• **TASK GOAL**
Provide only the number of lines in the records below that contain "scattering".
====== MATERIALS PROVIDED ======
At the LDA level, Nb1 O8 Ta1 Ti1 V1 (Cm) shows an E_form of -2.98 eV per atom. According to SevenNet-l3i5 (machine-learned potential), Ge2 O4 Sn1 Zn1 (Cm) (remark: doubtful: it includes the strain energy of another functional's geometry) has an E_form of -1.05 eV per atom. According to PBE, hafnium silicate (Fmmm) (remark: doubtful: it includes the strain energy of another functional's geometry) has an E_form of -3.02 eV per atom. As measured, HfSiO4 (hafnon (zircon structure), I41/amd) has a formation enthalpy of -2050.6 kJ/mol (298 K, drop solution calorimetry). According to PET-OMat-S+D3(BJ) (machine-learned potential), Hg4Te3Se (P-43m) has an E_form of -0.10 eV per atom. At the LDA level, C1 Na2 O7 Sb1 Sn1 (P2_1/m) (remark: doubtful: it includes the strain energy of another functional's geometry) shows an E_form of -1.73 eV per atom. According to MS2, O6 Pb2 Re1 Zn1 (Fm-3m) (remark: doubtful: it includes the strain energy of another functional's geometry) has an E_form of -1.36 eV per atom. At the PBE+D3(BJ) level, S3 Se1 Ti1 W1 (P3m1) shows an E_form of -1.00 eV per atom. According to MACE-MPA-0 (machine-learned potential), MnP-type platinum monogermanide has an E_form of -0.49 eV per atom. In the lab, it shows a formation enthalpy of -91 kJ/mol (by direct synthesis calorimetry). According to PBEsol, Au1 Co3 In4 (P3m1) has an E_form of 0.27 eV per atom. According to r2SCAN, HfMoCO (P3m1) (remark: doubtful: it includes the strain energy of another functional's geometry) has an E_form of -1.10 eV per atom. According to r2SCAN, HfVO4 (P-4m2) (remark: doubtful: it includes the strain energy of another functional's geometry) has an E_form of -3.09 eV per atom. According to PET-OMat-S (machine-learned potential), N3 Ti2 Zr1 (I4/mmm) has an E_form of -1.74 eV per atom. According to vdW-DF-C09, Heusler ZrCo2Sn has an E_form of -0.41 eV per atom. At the PBE level, silica (I4_1/amd) (remark: doubtful: it includes the strain energy of another functional's geometry) shows an E_form of -2.55 eV per atom. As measured, SiO2 (phase not stated) has a formation enthalpy of -910.9 kJ/mol (298 K). According to PBEsol, As2 Cd4 Se1 (P-6m2) has an E_form of -0.09 eV per atom. At the r2SCAN+rVV10 level, Ge1 Si1 Ti1 (Fdd2) (remark: doubtful: it includes the strain energy of another functional's geometry) shows an E_form of -0.46 eV per atom. At the PBEsol level, La1 Sm1 (P4/mmm) shows an E_form of 0.03 eV per atom. According to SevenNet-l3i5 (machine-learned potential), Cu2RhCoAl4 (P4/mmm) has an E_form of -0.56 eV per atom. At the LDA level, SnGeC3 (Cm) (remark: doubtful: it includes the strain energy of another functional's geometry) shows an E_form of 1.05 eV per atom. At the rev-vdW-DF2 level, InBC (P-6m2) (remark: doubtful: it includes the strain energy of another functional's geometry) shows an E_form of 0.39 eV per atom. At the PBE level, NaHTa2O6 (R3) shows an E_form of -2.22 eV per atom. According to PBE, Al1 As1 In1 Sb1 (R3m) has an E_form of -0.23 eV per atom. At the LDA level, Ga1 In1 Se1 Te1 (P-6m2) (remark: doubtful: it includes the strain energy of another functional's geometry) shows an E_form of -0.39 eV per atom. At the PBEsol level, Ag1 Ge1 N4 Sc2 (P-6m2) shows an E_form of -0.64 eV per atom. At the MACE-MPA-0 (machine-learned potential) level, Al1 C1 Hf1 W1 (R3m) shows an E_form of -0.37 eV per atom. At the PBEsol level, Pb2CuWO6 (I4/m) shows an E_form of -1.45 eV per atom. According to PET-OMAD-S (machine-learned potential), tungsten mononitride (P6_3mc) (starting from the wurtzite structure) has an E_form of -0.24 eV per atom. When WN (δ, WC-type, P-6m2) is measured, the formation enthalpy is -24.5 kJ/mol (298 K). According to PBE, Ir2CoAl (P3m1) (remark: doubtful: it includes the strain energy of another functional's geometry) has an E_form of -0.14 eV per atom. At the PBEsol level, C2 Ge1 Re4 Si1 Y2 (Amm2) shows an E_form of -0.40 eV per atom. At the rVV10 level, Al1 In1 N1 Sb1 (Cm) shows an E_form of -0.19 eV per atom. At the LAK level, Pt5PdGe2Si (Amm2) (remark: doubtful: it includes the strain energy of another functional's geometry) shows an E_form of -0.49 eV per atom. According to LDA, C4 Si3 Zr1 (P3m1) (remark: doubtful: it includes the strain energy of another functional's geometry) has an E_form of -0.07 eV per atom.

Computed values

According to r²SCAN, TaCrMnGa [F-43m] has an interband ε_2 at 0.5 eV of 35, an interband ε_2 at 0.75 eV of 26, an interband ε_2 at 1 eV of 23, an interband ε_2 at 1.25 eV of 24, an interband ε_2 at 1.5 eV of 21 and an interband ε_2 at 2 eV of 23.
According to r2SCAN+U, Mn2Si4O11 [P-1] has a dE_g/dP of 33.7 meV/GPa, a computed bandgap volume deformation potential α_V of -2.72 eV, a computed V(∂E_g^dir/∂V) of -2.40 eV, a logarithmic volume derivative of the magnetic moment of 0.13 and a bulk modulus of 80.6 GPa.
At the r²SCAN level, SrLaCuO4 [I4mm] shows a second-order elastic constant C11 of 271 GPa, a second-order elastic constant C12 of 64.2 GPa, a second-order elastic constant C13 of 101 GPa, a second-order elastic constant C33 of 252 GPa, a second-order elastic constant C44 of 76.6 GPa and a second-order elastic constant C66 of 70.0 GPa.
At the r²SCAN level, beta-HfMo2O8 [C2/c] shows a m_h* (10° from a) of 2.5 m_0, a b-axis hole effective mass of 4.1 m_0 and a m_h at 10° to the (001) plane normal of 6.9 m_0.
According to r2SCAN+rVV10, Ac2NCl3 [Ibam] has a dE_g/dP of -158 meV/GPa, a computed bandgap volume deformation potential α_V of 6.20 eV, a computed V(∂E_g^dir/∂V) of 6.51 eV and a bulk modulus of 39.1 GPa.
According to r²SCAN, Zr4BiSbAs2 [P-6m2] has a 4d-projected local density of states at the Fermi level per eV per zirconium atom of 0.50, a 6s-projected local density of states at the Fermi level per eV per bismuth atom of 0.006, a 6p-projected local density of states at the Fermi level per eV per bismuth atom of 0.043, a 5s-projected local density of states at the Fermi level per eV per antimony atom of 0.004, a 5p-projected local density of states at the Fermi level per eV per antimony atom of 0.037 and a 4s-projected local density of states at the Fermi level per eV per arsenic atom of 0.001.
At the r²SCAN level, Y3Mg2Rh3Zn [Amm2] shows an incompressibility of 92 GPa.
According to r2SCAN+rVV10, Rb2LiCaBr5 [Cmc21] has a convex hull distance ΔE_hull of 9 meV atom⁻¹, an atomization energy per atom of 3.49 eV/atom and a density ρ of 3.53 g/cc.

| compound | symmetry | case | functional | remark | result | lab value |
|---|---|---|---|---|---|---|
| C₅Si₂Ta₂Ti | P3m1 | external pressure of 5 GPa | HSE06 | - | theoretical bandgap 0.00 eV | - |
| BaSb₂Zn | P4/nmm | (001)-plane biaxial strain: +0.8% | HSE12s | - | theoretical bandgap 0.00 eV | - |
| ordered BiSb₂O₄Br₀.₅Cl₀.₅ | I4/mmm | - | LDA | doubtful: it includes the strain energy of another functional's geometry | ΔH_f -1.48 eV/atom | - |
| C₂N₂O₂Se | Pnma | external pressure of 1 GPa | r2SCAN+D3(BJ) | doubtful | hole eff. mass (directional harmonic avg.) 4.686 m_e | - |
| MnNiPtRh | Pmmm | - | r²SCAN | doubtful | ΔH_f -0.33 eV/atom | - |
| Ag₃Co₂Cu₂ | C2/m | - | MACE-MPA-0 (machine-learned potential) | - | G_VRH 31.72 GPa; modulus of elasticity (Hill average) 86.62 GPa; Poisson's ratio from the Hill-averaged bulk and shear moduli 0.365; v_L (polycrystal) 4.001 km s⁻¹; aggregate shear-wave velocity V_S 1.844 km s⁻¹; Debye temperature from elastic constants 253.9 K | - |
| zirconium trisulfide | P2₁/m | -2.25% axial strain in the [001] direction | r2SCAN+D3(BJ) | - | mean atomic volume 20.4 Å³/atom | - |
| ordered Ti₂IrSi₁.₅Ge₀.₅ | Immm | - | r²SCAN | - | density of states within about 0.4 eV of the Fermi energy 0.487 states/eV per atom; ΔE relative to the Amm2 configuration -1.058 meV atom⁻¹ | - |
| Ge₃Mo₅ | I4/mcm | +0.75% axial strain in the [001] direction | PBEsol | - | theoretical bandgap 0.00 eV | unstrained Ge3Mo5 (I4/mcm): band gap 0 eV (metallic, no gap) |
| LaNi₇O₁₂ | Im3̄ | - | N12 | doubtful | mean atomic volume 9.2 Å³/atom | - |
| NaAlS2 | I-42d | - | HSE06 | - | theoretical bandgap 4.81 eV | - |
| BrFGe | P2₁/m | - | LDA | - | hole eff. mass (directional harmonic avg.) 0.587 m_e | - |
| OsPd₄Sc₅ | P4/mmm | - | r2SCAN+rVV10 | - | mean atomic volume 17.4 Å³/atom | - |
| HgGeBi2 | I-42d | -1.6% uniaxial strain along [110] | r²SCAN | - | mean strain normal to the load axis 0.556 % | - |
| Cu₂LaNaP₂ | P3̄m1 | - | PET-OMAD-S (machine-learned potential) | - | mean atomic volume 18.6 Å³/atom | - |
| body-centered cubic molybdenum | - | -2.4% axial strain in the [001] direction | r²SCAN | - | density of states within about 0.2 eV of the Fermi energy 0.575 states/eV per atom; mean Fermi velocity ⟨v_F⟩ 8.399 10⁵ m/s; energy relative to the unstrained structure 13.21 meV atom⁻¹; σ (uniaxial, tension positive) -10.94 GPa | - |
| ordered Ba₀.₅Sr₀.₅FeO₃ | P4/mmm | +6.75% shear deformation between [001] and [100] | OFR2 | - | density of states within about 0.2 eV of the Fermi energy 0.219 states/eV per atom; largest local magnetic moment (spin contribution) 2.994 μB | - |
| Ba₂IKO₆ | R3̄ | +1.6% axial strain in the [112̄0] direction | HSE06 | - | mass density 5.424 g/cm3; mean nearest-neighbour distance 2.109 Å | - |
| AgAl₄Co₃ | Im3̄m | - | PBEsol | - | density of states within about 0.2 eV of the Fermi energy 0.509 states/eV per atom; electron spin polarization in an energy window around E_F 20.07 %; G_VRH 76.81 GPa; modulus of elasticity (Hill average) 199.8 GPa; C11 217.7 GPa; C12 141.4 GPa | - |
| Co₆GeNi | P6̄m2 | - | PET-OMat-S (machine-learned potential) | - | lowest zone-center optical phonon frequency (negative if imaginary) 115.2 1/cm | - |
| AgSe₃SrY | Cmcm | (100)-plane biaxial strain: +1.5% | HSE06 | - | theoretical lowest direct bandgap 2.426 eV | - |
| Sn2H2Cl4 | P21/c | - | rVV10 | - | hole eff. mass (directional harmonic avg.) 1.809 m_e | - |
| Heusler NbCo2Al | Fm-3m | - | LDA | - | density of states within about 0.2 eV of the Fermi energy 0.822 states/eV per atom; mean Fermi velocity ⟨v_F⟩ 2.242 10⁵ m/s; electron spin polarization in an energy window around E_F 2.51 %; largest local magnetic moment (spin contribution) 0.723 μB | ordered moment 0.67 μB (for Co) |
| C9H5N | P-1 | at 1 GPa | r2SCAN+D3(BJ) | - | lattice parameter a 3.629 Å; lattice constant b 8.560 Å; cell parameter along the c axis 10.10 Å; mass density 1.407 g/cm3; mean nearest-neighbour distance 1.147 Å; shortest center-to-vertex distance in the C coordination polyhedron 1.080 Å | - |
| Co₂RuSi₃Ti₃ | Amm2 | - | r²SCAN | doubtful: two programs disagree under PBEsol | extinction coefficient κ (λ = 589 nm) 3.570 | - |
| Co₂Ge₂Ni | P4/mbm | external pressure of 10 GPa | vdW-DF-C09 | - | density of states within about 0.2 eV of the Fermi energy 0.665 states/eV per atom | - |
| C₅₂H₄₆O₄ | P1̄ | external pressure of 4 GPa | rVV10 | - | lowest zone-center optical phonon frequency (negative if imaginary) 49.25 1/cm | - |
| BiO₆Pb₂Sc | Fm3̄m | - | PBEsol | - | lowest zone-center optical phonon frequency (negative if imaginary) -183.8 1/cm | - |
| Ni₅Pd₃ | P4/mmm | - | PET-OMat-S (machine-learned potential) | - | bulk modulus 182 GPa | - |
| Ta2Ni2AlIn | P-4m2 | - | HISS | - | mean atomic volume 16.3 Å³/atom | - |
| ordered Mg₀.₄Zn₀.₆O | Imm2 | (001)-plane biaxial strain: -4.5% | MACE-MPA-0 (machine-learned potential) | - | energy relative to the unstrained structure 18.62 meV atom⁻¹; average of the two in-plane principal stresses (tension taken as positive) -5.568 GPa | - |
| Ca₂ClCrO₃ | P4/nmm | - | HSE06+D3(BJ) | doubtful | hole eff. mass (directional harmonic avg.) 4.284 m_e | - |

According to DFT (r2SCAN), a (010)-oriented surface of LiVSiO4 (Pnma, #62) has a specific surface energy of 1.03 J/m².
According to hybrid DFT (HSE06), HfZnAs2 (I-42d, #122) has a calculated Eg (direct) of 1.99 eV.
At the DFT (r2SCAN) level, Ru7RhGe12 (P21212, #18) shows a mean atomic volume of 15.2 Å³ per atom.
According to DFT (r2SCAN), a neutral Hf vacancy in Sc18Hf4Zn41 (P3) has a total magnetic moment difference (cell with one vacancy minus perfect cell) of 3.15 Bohr magnetons.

Computed values

AM05 gives TiWPtAl$_{3}$ (Amm2) a DOS within ~0.2 eV of E$_{F}$ of 0.372 states/eV per atom. Experiment gives unstrained BeO (P63mc) a band gap of 10.6 eV. MVS gives BeO (F-43m) (+1.5% biaxial strain in the (001) plane) a calculated energy gap of 7.66 eV. DFT-r2SCAN predicts that Mn3Co4Ge2 (P-3m1) has a DOS within ~0.2 eV of E$_{F}$ of 0.476 states/eV per atom, a spin polarization P close to the Fermi level of 0.88 %, an arithmetic mean of the Voigt and Reuss shear moduli of 81.48 GPa, a Hill-averaged Young's modulus of 204.4 GPa, an elastic tensor component C$_{11}$ of 246.6 GPa and an elastic tensor component C$_{12}$ of 80.48 GPa. As measured, Ag (P63/mmc) has a volume of 18.04 Å³/atom (diffraction). PET-OMAD-S (machine-learned potential) gives 4H-Ag a mean atomic volume of 16.6 Å³ per atom.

Calculated properties

tetragonal (P42/nmc) HfO2 with La on 6.25% of the cation sites and compensating vacancies on 1.56% of the O sites, clamped to the polar phase's (111) plane at -1% biaxial strain, in its own lowest orientation, one quasi-random Hf30La2O63 cell
functional: r2SCAN+rVV10
remark: the tetragonal cell is distorted, and is tetragonal only on average
mean Bader charge of La: 2.15 e
mean Bader charge of Hf: 2.73 e
mean Bader charge of O: -1.37 e

amorphous Si3N4 with 4.3 NH2 and 4.3 NH per nm², reaction Mo(CO)6 → Mo(CO)5* + CO at a full inhibitor layer of butyltrihydroxysilane (bound by Si(nBu)(OH)3 + NH2* → SiC4H11O3* + NH3; 3.4 per nm²), less one molecule per cell,, 1.16 nm² cell, gas at 10 Pa
functional: transition-state theory on rev-vdW-DF2//r2SCAN+rVV10
remark: not checked against measurements; from a constrained structure, not a true saddle; its edge-sharing tetrahedra may be unusually reactive; one patch of a glass that a learned potential made; the reference layer relaxed to a lower form; the slab has a lower form; with estimated vibrations
log10 of the rate constant of the reaction from the adsorbed state in s⁻¹ (250 °C): -4.1

α-cristobalite SiO2(101) slab with single (Q3) silanols at a coverage of 4.9 nm⁻², Si atom (in C2H6O2Si; bonded to 2 O, and to O of the surface) of the adsorbed product of the step O-Si(nPr)(OMe)2* + H → O-Si(OMe)2* + C3H8 (earlier: Si(nPr)(OMe)3 binds at O-H and loses OMe as MeOH), surface coverage 0.61 nm⁻²
functional: PBEsol ΔSCF on r2SCAN+rVV10 geometries
remark: not checked against measurements; the product may have lower forms
core-level Si 2p3/2 binding-energy shift (relative to Si bonded to 3 O and C in gaseous Si(nPr)(OMe)3): 1.14 eV

bare C54-TiSi2(001), Si atom (bonded to 2 N and 2 C) of intact adsorbed SiMe2(NMe2)2, coverage 0.64 per nm²
functional: RPBE ΔSCF on r2SCAN+rVV10 geometries
remark: its lab check passed, but had no case like this; the thin slab distorts; the surface is metastable, as it has a lower form; the hole is probably overscreened in this small cell
core-level Si 2p3/2 binding energy (from the Fermi level, calibrated to one measured line): 102.10 eV
core-level Si 2p3/2 binding-energy shift (relative to the substrate's own line): 3.02 eV

wurtzite gallium nitride, B substituting for N, q = +4, off-site relaxation to a geometry resembling B_i + neighboring vacancy
functional: r²SCAN
remark: rough, as a distortion around the defect is nearly unstable
on-site force constant of B (softest direction): 15.7 eV/Å²
on-site force constant of B (intermediate direction): 32.3 eV/Å²
on-site force constant of B (stiffest direction): 33.6 eV/Å²

bare Ru(0001) surface, reaction HfCp(NMe2)3 → C11H22HfN3* + H* (by C-H scission; HfCp(NMe2)3 = (cyclopentadienyl)tris(dimethylamido)hafnium) at a full inhibitor layer of 1-hexyne (bound by BuCCH → C6H9* + ½ H2; 6.3 per nm²), simulation cell cross-section 1.57 nm²
functional: r2SCAN+rVV10
remark: not checked against measurements; from a constrained structure, not a true saddle
transition-state energy (relative to the separated reactants): 8.12 eV
activation barrier (from the adsorbed state): 8.75 eV
shift of the transition-state energy by the inhibitor (inhibited less uninhibited surface, each at its best site): 11.17 eV

diamond (carbon)
functional: r²SCAN
lattice constant a: 3.561 Å
observed: a = 3.56 Å (diamond)

low-density amorphous structure of InGaZnO4 at 5.24 grams per cubic centimetre, O atom (bonded to 1 Ga and 2 Zn; 3.46 Å from the defect) at interstitial H (charge +1; as a hydroxyl; nearest metals Ga at 2.4 Å, Zn at 2.5 Å, Ga at 2.7 Å, Ga at 3.4 Å and Zn at 3.5 Å)
functional: r²SCAN
remark: not checked against measurements; a learned potential made the glass; without the cell's charged background, about 0.2 eV higher per unit of positive charge; with the core hole its sign may differ
initial-state O 1s binding-energy shift (relative to its element's mean in the defect-free film): -0.01 eV
initial-state O 1s binding-energy shift (relative to the same atom without the defect): 0.00 eV

w-aluminum nitride, Au substituting for Al, defect density 1e20 cm-3, +1 charge state, 3 unpaired spins, 300 K, BTE-RTA, electron-phonon scattering not included
functional: HSE06 (partly with r2SCAN force constants) + T-matrix and Boltzmann transport
remark: the same calculation in r2SCAN missed its lab check on dopants that give free carriers; the defect's scattering is probably a little low; leaves out scattering by the defect's spin or reorientation; from a small supercell, whose images affect the defect strongly
phonon frequency (below which 50% of the heat is carried): 6.5 THz
phonon mean free path (below which 50% of the heat is carried): 69 nm

HexSH adsorbed on bare Cu2O(111), molecular adsorbate, areal density 0.81 nm⁻²
functional: r2SCAN+rVV10
deformation energy of the surface: 0.51 eV
deformation energy of the adsorbate: 0.15 eV
interaction energy of the deformed adsorbate and surface: -2.77 eV
nonlocal dispersion term of the adsorption energy: -0.60 eV

amorphous In-Ga-Zn oxide (In:Ga:Zn = 2:1:2), O atom (of a hydroxyl; neighbours Ga at 2.04 Å (which has 5 O), Ga at 2.07 Å (5 O), Zn at 2.13 Å (5 O); H at 0.974 Å; 0.97 Å from the defect) at interstitial H (charge +1; as a hydroxyl; nearest metals Ga at 2.3 Å, Zn at 2.4 Å, Ga at 2.5 Å, Ga at 2.9 Å and In at 3.3 Å), 1 eV broadening, energy scale calibrated to ZnO's measured peak
functional: r2SCAN with a full core hole
remark: not checked against measurements; a learned potential made the glass; includes a lasting rearrangement of the glass
peak cross-section of the O K-edge absorption (1st of 3 peaks): 2.15 Mb
peak cross-section of the O K-edge absorption (2nd of 3 peaks): 0.78 Mb
peak cross-section of the O K-edge absorption (3rd of 3 peaks): 0.60 Mb

isolated system of one neutral boron atom and one neutral niobium atom, lowest-energy state found, with respect to the isolated atoms
functional: scalar-relativistic Hartree-Fock
remark: not checked against measurements
interaction energy (0.4 Å apart): 861.8 eV
interaction energy (0.45 Å apart): 623.9 eV
interaction energy (0.5 Å apart): 463.1 eV
interaction energy (0.6 Å apart): 270.7 eV
interaction energy (0.7 Å apart): 164.4 eV
interaction energy (0.8 Å apart): 99.86 eV

Ti(N(CH3)2)Cp adsorbed on Si-terminated TiSi(210) (axes b < c < a)
functional: RPBE//rev-vdW-DF2
remark: the same calculation in rev-vdW-DF2 missed its lab check
formation energy (against Ti(s), CH4(g), NH3(g) and H2(g)): 7.11 eV

substitutional Sn atom in the top layer of Rh(100)
functional: rev-vdW-DF2
height of Sn above the clean surface's top atoms: 0.41 Å
displacement of Sn from the lattice site: 0.41 Å
distance from Sn to the nearest Rh: 2.77 Å
Bader charge of Sn: 0.58 e
largest displacement of a host atom: 0.05 Å

amorphous Al2O3 on amorphous InGaZnO4, O vacancy (charge +2; 0.4 Å into the amorphous Al2O3 from the interface; nearest its centre are O at 1.3 Å, In at 2.1 Å and Al at 2.2 Å) in a stack
functional: PBEsol on HSE06 geometries
remark: atoms' shifts narrowly missed their lab check; one small model of the interface; includes a wider rearrangement of the stack; atoms move off their sites
initial-state O 1s binding-energy shift caused by the defect (one atom 2.6 Å from the defect's centre): -0.66 eV
initial-state O 1s binding-energy shift caused by the defect (one atom 2.9 Å from the defect's centre): 0.62 eV
initial-state Zn 2p binding-energy shift caused by the defect (one atom 3.0 Å from the defect's centre): -0.20 eV
initial-state O 1s binding-energy shift caused by the defect (one atom 3.0 Å from the defect's centre, the 3rd highest in value of 3 sorts there): -1.07 eV
initial-state O 1s binding-energy shift caused by the defect (one atom 3.0 Å from the defect's centre, the 2nd highest in value of 3 sorts there): 0.00 eV
initial-state O 1s binding-energy shift caused by the defect (one atom 3.0 Å from the defect's centre, the highest in value of 3 sorts there): 0.18 eV

SiCl4 on clean monoclinic ZrO2(-111), coverage 0.75 per nm², reacted: split into SiCl3 (on O and Zr) and Cl (on Zr), 1 Si-Cl bond opened
functional: rev-vdW-DF2//r2SCAN+rVV10
remark: not checked against measurements; other products may be lower
reactive adsorption energy from the gas (negative if exothermic): -2.50 eV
======
• **RESPONSE AREA**
2